The characters too, seem overdesigned, which is maybe to be expected for a game that has seen its development cycle move the game from Gamecube to Xbox to Xbox 360. While the game’s idea for allowing the main character Kameo to morph into various creatures to perform different attacks is neat, the actually gameplay is a lot less inspired. In the opening level, in a castle otherwise filled with metal contraptions and stone walls, there is a vertical incline covered entirely in ice for no reason. This is the obvious prompt to use the yeti character Chilla. It’s nice that the developers have thought to have created character specific areas of the game, but you kind of wish they had been a bit more clever about it. It’s only a couple of steps removed from having random floating random platforms in midair and collecting 100 gold coins/rings/fruit etc in platforming tedium.
The other disappointment is the battle with the 1,000 trolls that was seen in the trailer. What looks like an epic battle scene where you ride on horseback through a massive army is actually a sterile gaming experience. You press up on the controller and the computer does everything else for you. Weak.

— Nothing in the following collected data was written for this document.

Simulation summary

tetragonal HfCuGe2(101) surface (P4/nmm, #129) (10.4 Å film) was studied in r2SCAN+SOC, where its density of electronic states g(E) within roughly 0.2 eV on either side of the Fermi level equals 0.464 states/eV per atom.

Zr4N3 (I4/mmm) was studied in r2SCAN, where its density of electronic states g(E) within roughly 0.2 eV on either side of the Fermi level equals 0.469 states/eV per atom.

[GGA-PBE] hexagonal WAs (P63mc), (10-10) surface plane, 10.5-Å-thick slab: work function Φ = 4.35 eV
[rev-vdW-DF2] orthorhombic SnGeSe2 (Pmc21): formation energy from the elements = -0.35 eV/atom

Simulation summary

rhombohedral ordered AgTe0.25S1.75 (R3) by GGA-PBEsol → magnetization M 0.0 μB/atom
MS2-LiB (P63/mmc) by r2SCAN+rVV10 → mean atomic volume 11 Å³/atom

I may sound a bit harsh on the game but its only because you get the feeling that with a bit more imagination and ambition, they could’ve created something a bit more memorable for the 360 launch. The game is completely servicable in its gameplay but its so wretchedly unambitious and safe that it cant help but disappoint.
Fortunately, there was another launch title for the Australian Xbox 360 debut which does fit the mantle of a true next generation game experience. That game is Elder Scrolls IV: Oblivion.